September Tue 08, 2009

Anthony “Van” Jones resigned his job as special adviser at the Council on Environmental Quality this weekend as the result of a speech he gave at an Energy Resources Cooperative meeting in February of this year in Berkeley, California. The quasi-official position he gave up was “green jobs czar.” In this speech, which he gave after being appointed a czar in the new administration, Mr. Jones infamously referred to Republicans as a**holes. In all fairness, Mr. Jones went on to say that he, too, was sometimes an a**hole, thus making his statement about members of the opposition party a case-in-point. His rapid resignation was due in no small part to the fact that he was a major distraction at a time when the administration cannot afford distractions, as it seeks to regain momentum on health reform.

 

Mr. Jones held other controversial positions, too. For example, in the same speech and many other public statements, he was very forthright about that fact he harbored deep suspicions about capitalism and favored strong government intervention in forcing businesses to be greener, an expensive proposition for most enterprises. In what may turn out to be the coup de gras in his Berkeley speech, Jones said that “Some of us need to figure out which two or three senators need to have terrible days, until they act right.” Presumably, Jones was referring to senators who oppose or have serious concerns about President Obama’s environmental agenda, especially his highly complex and controversial cap and trade proposal.

 

It also turns out that Jones, a California community organizer and co-founder of ColorOfChange.org, signed a petition questioning whether the U.S. government had a role in planning the September 11, 2001 attacks.

 

In what amounts to political fair play, somebody saw to it that Van Jones had terrible days until he resigned.
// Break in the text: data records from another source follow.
Relaxed structures: Cr(110) on Nb2C(01−11) (anti-CdI2 structure)

The metal film is strained to fit the substrate, and the learned potential PET-MAD placed it. DFT then relaxed the substrate's upper half and the film's two nearest planes, with the rest of the film rigid.

The interface (20 C, 56 Cr and 40 Nb atoms), relaxed in r2SCAN+rVV10:
116
Lattice="-4.6904 -5.6613 0 10.9443 -5.6613 0 0 0 26.3093" pbc="T T F"
Nb 4.69 -10.256 5.521
C 3.127 -8.785 5.5
C 6.254 -8.785 5.5
Nb -3.127 -4.595 5.521
Nb 0 -4.595 5.521
Nb 3.127 -4.595 5.521
Nb 6.253 -4.595 5.521
C -1.564 -3.123 5.5
C 1.563 -3.123 5.5
C 4.69 -3.123 5.5
Nb 1.564 -7.304 5.826
Nb 4.691 -7.304 5.826
Nb 7.818 -7.304 5.826
Nb 0 -1.643 5.826
Nb 3.127 -1.643 5.826
Nb 3.127 -8.972 7.8
Nb 6.254 -8.972 7.8
Nb -1.563 -3.311 7.8
Nb 1.564 -3.311 7.8
Nb 4.691 -3.311 7.8
C 1.564 -7.437 7.972
C 4.69 -7.437 7.972
C 7.817 -7.437 7.972
C 0 -1.775 7.972
C 3.127 -1.775 7.972
Nb -3.127 -5.909 8.168
Nb 0 -5.909 8.168
Nb 3.127 -5.909 8.168
Nb 6.254 -5.909 8.168
Nb 9.381 -5.909 8.168
Nb 7.801 -7.662 10.139
Nb 4.681 -7.64 10.137
Nb 1.571 -7.629 10.16
Nb -0.006 -1.988 10.16
Nb 3.139 -1.98 10.17
C 3.133 -6.098 10.347
C 6.251 -6.115 10.329
C 9.37 -6.133 10.345
C -3.126 -6.133 10.367
C 0.002 -6.112 10.364
Nb 1.553 -4.598 10.548
Nb 4.693 -4.59 10.484
Nb 7.816 -4.599 10.467
Nb 6.252 -10.302 10.568
Nb -1.562 -4.615 10.569
Nb 6.246 -6.251 12.49
Nb 9.268 -6.318 12.515
Nb 3.168 -6.215 12.533
Nb -3.125 -6.316 12.567
Nb 0.049 -6.253 12.575
Nb 4.698 -8.933 12.737
C 4.741 -4.72 12.69
C 7.81 -4.737 12.676
Nb 7.752 -8.967 12.782
Nb 1.625 -8.881 12.788
Nb -0.009 -3.213 12.776
Nb 3.183 -3.203 12.805
C 6.203 -10.51 12.948
C -1.578 -4.762 12.983
C 1.599 -4.752 12.993
Cr 4.852 -5.319 14.844
Cr 7.791 -4.644 14.835
Cr 6.094 -9.404 15.029
Cr 3.903 -7.79 14.986
Cr 6.964 -7.051 15
Cr -1.025 -7.029 15.026
Cr 1.846 -6.259 14.961
Cr 10.083 -6.149 14.983
Cr -0.039 -4.634 15.041
Cr -1.869 -2.892 15.008
Cr -2.804 -5.279 15.07
Cr 2.728 -3.897 15.149
Cr 0.986 -2.132 15.071
Cr 0.945 -8.568 15.17
Cr 4.568 -9.827 17.057
Cr 7.493 -8.996 17.108
Cr 2.533 -8.231 17.08
Cr 5.451 -7.391 17.057
Cr 0.505 -6.595 17.131
Cr 8.395 -6.573 17.055
Cr -4.333 -5.761 17.114
Cr 3.426 -5.82 17.093
Cr -1.461 -4.964 17.122
Cr 6.34 -4.991 17.056
Cr 1.4 -4.198 17.134
Cr 4.294 -3.392 17.119
Cr -0.549 -2.533 17.107
Cr 2.324 -1.745 17.127
Cr 6.012 -9.426 19.172
Cr 1.098 -8.617 19.172
Cr 4.001 -7.808 19.172
Cr -0.912 -7 19.172
Cr 6.905 -7 19.172
Cr 1.991 -6.191 19.172
Cr 9.808 -6.191 19.172
Cr -2.923 -5.382 19.172
Cr 4.895 -5.382 19.172
Cr -0.019 -4.573 19.172
Cr 7.798 -4.573 19.172
Cr 2.885 -3.765 19.172
Cr -2.029 -2.956 19.172
Cr 0.875 -2.147 19.172
Cr 4.56 -9.83 21.254
Cr 7.463 -9.022 21.254
Cr 2.55 -8.213 21.255
Cr 5.453 -7.404 21.255
Cr 0.539 -6.595 21.254
Cr 8.357 -6.595 21.255
Cr -4.374 -5.787 21.255
Cr 3.443 -5.787 21.254
Cr -1.471 -4.978 21.255
Cr 6.347 -4.978 21.254
Cr 1.433 -4.169 21.255
Cr 4.336 -3.36 21.255
Cr -0.577 -2.552 21.254
Cr 2.326 -1.743 21.254

The substrate's slab alone (20 C and 40 Nb atoms), relaxed in r2SCAN+rVV10:
60
Lattice="-4.6904 -5.6613 0 10.9443 -5.6613 0 0 0 26.3093" pbc="T T F"
Nb 4.69 -10.256 5.521
C 3.127 -8.785 5.5
C 6.254 -8.785 5.5
Nb -3.127 -4.595 5.521
Nb 0 -4.595 5.521
Nb 3.127 -4.595 5.521
Nb 6.253 -4.595 5.521
C -1.564 -3.123 5.5
C 1.563 -3.123 5.5
C 4.69 -3.123 5.5
Nb 1.564 -7.304 5.826
Nb 4.691 -7.304 5.826
Nb 7.818 -7.304 5.826
Nb 0 -1.643 5.826
Nb 3.127 -1.643 5.826
Nb 3.127 -8.972 7.8
Nb 6.254 -8.972 7.8
Nb -1.563 -3.311 7.8
Nb 1.564 -3.311 7.8
Nb 4.691 -3.311 7.8
C 1.564 -7.437 7.972
C 4.69 -7.437 7.972
C 7.817 -7.437 7.972
C 0 -1.775 7.972
C 3.127 -1.775 7.972
Nb -3.127 -5.909 8.168
Nb 0 -5.909 8.168
Nb 3.127 -5.909 8.168
Nb 6.254 -5.909 8.168
Nb 9.381 -5.909 8.168
Nb 1.564 -7.669 10.154
Nb 4.69 -7.669 10.154
Nb 7.817 -7.669 10.154
Nb 0 -2.007 10.154
Nb 3.127 -2.007 10.154
C -3.127 -6.141 10.35
C 0 -6.141 10.35
C 3.127 -6.141 10.35
C 6.254 -6.141 10.35
C 9.381 -6.141 10.35
Nb 6.254 -10.267 10.523
Nb -1.563 -4.605 10.523
Nb 1.564 -4.605 10.523
Nb 4.691 -4.605 10.523
Nb 7.818 -4.605 10.523
Nb -3.127 -6.272 12.498
Nb 0 -6.272 12.498
Nb 3.127 -6.272 12.498
Nb 6.254 -6.272 12.498
Nb 9.381 -6.272 12.498
C 6.255 -10.453 12.825
Nb 4.693 -8.981 12.804
Nb 7.82 -8.981 12.804
C -1.562 -4.791 12.825
C 1.565 -4.791 12.825
C 4.692 -4.791 12.825
C 7.819 -4.791 12.825
Nb 0.002 -3.32 12.804
Nb 3.129 -3.32 12.804
Nb 6.256 -3.32 12.804

The strained film alone (56 Cr atoms), relaxed in r2SCAN+rVV10:
56
Lattice="-4.6904 -5.6613 0 10.9443 -5.6613 0 0 0 26.3093" pbc="T T F"
Cr 6.175 -9.771 15.126
Cr 4.165 -8.154 15.126
Cr -0.749 -7.345 15.126
Cr 7.069 -7.345 15.126
Cr 2.155 -6.536 15.126
Cr 9.972 -6.536 15.126
Cr -2.759 -5.728 15.126
Cr 5.059 -5.728 15.126
Cr 0.145 -4.919 15.126
Cr 7.962 -4.919 15.126
Cr 3.048 -4.11 15.126
Cr -1.865 -3.301 15.126
Cr 5.952 -3.301 15.126
Cr 1.038 -2.493 15.126
Cr 4.723 -10.176 17.201
Cr 7.627 -9.367 17.201
Cr 2.713 -8.558 17.201
Cr 5.617 -7.75 17.201
Cr 0.703 -6.941 17.201
Cr 8.52 -6.941 17.201
Cr 3.606 -6.132 17.201
Cr -1.307 -5.323 17.201
Cr 6.51 -5.323 17.201
Cr 1.596 -4.515 17.201
Cr 4.5 -3.706 17.201
Cr -0.414 -2.897 17.201
Cr 2.49 -2.088 17.201
Cr 0.48 -0.471 17.201
Cr 6.175 -9.772 19.282
Cr 4.165 -8.154 19.282
Cr -0.749 -7.345 19.282
Cr 7.068 -7.345 19.282
Cr 2.155 -6.537 19.282
Cr 9.972 -6.537 19.282
Cr -2.759 -5.728 19.282
Cr 5.058 -5.728 19.282
Cr 0.144 -4.919 19.282
Cr 7.962 -4.919 19.282
Cr 3.048 -4.11 19.282
Cr -1.866 -3.302 19.282
Cr 5.951 -3.302 19.282
Cr 1.038 -2.493 19.282
Cr 4.723 -10.176 21.364
Cr 7.627 -9.367 21.364
Cr 2.713 -8.558 21.364
Cr 5.617 -7.75 21.364
Cr 0.703 -6.941 21.364
Cr 8.52 -6.941 21.364
Cr 3.606 -6.132 21.364
Cr -1.307 -5.323 21.364
Cr 6.51 -5.323 21.364
Cr 1.596 -4.515 21.364
Cr 4.5 -3.706 21.364
Cr -0.414 -2.897 21.364
Cr 2.49 -2.088 21.364
Cr 0.479 -0.471 21.364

As is often the case in politics, a good outcome is achieved by less than desirable means. This is not to suggest that the means used to bring attention to Jones’ ideological and political commitments were immoral. In other words, he was not a victim of “lies and distortions,” as he insisted right up to his resignation. The larger point being made by the political opposition is that at the policy-level, the Obama Administration is staffed by people, like Mr. Jones, whose political viewpoints are radical and out-of-touch with those of most people in the U.S., including many liberals.

 

In a masterful example of politi-speak, President Obama’s senior political advisor, David Axelrod, said on NBC’s Meet the Press Sunday: “The bottom line is that [Jones] showed his commitment to the cause of creating green jobs in this country by removing himself as an issue.”

 

Unlike cabinet secretaries, policy czars do not have to be confirmed by the Senate. It looks like the administration can certainly use help in vetting people. As Politico.com’s chief political correspondent, Mike Allen, observed regarding the case of Van Jones, the administration was “so interested in filling jobs they did not look into the past statements of people the way they would have for top-level people, and what we saw here, the right, if they focus on a specific person, can do real damage.”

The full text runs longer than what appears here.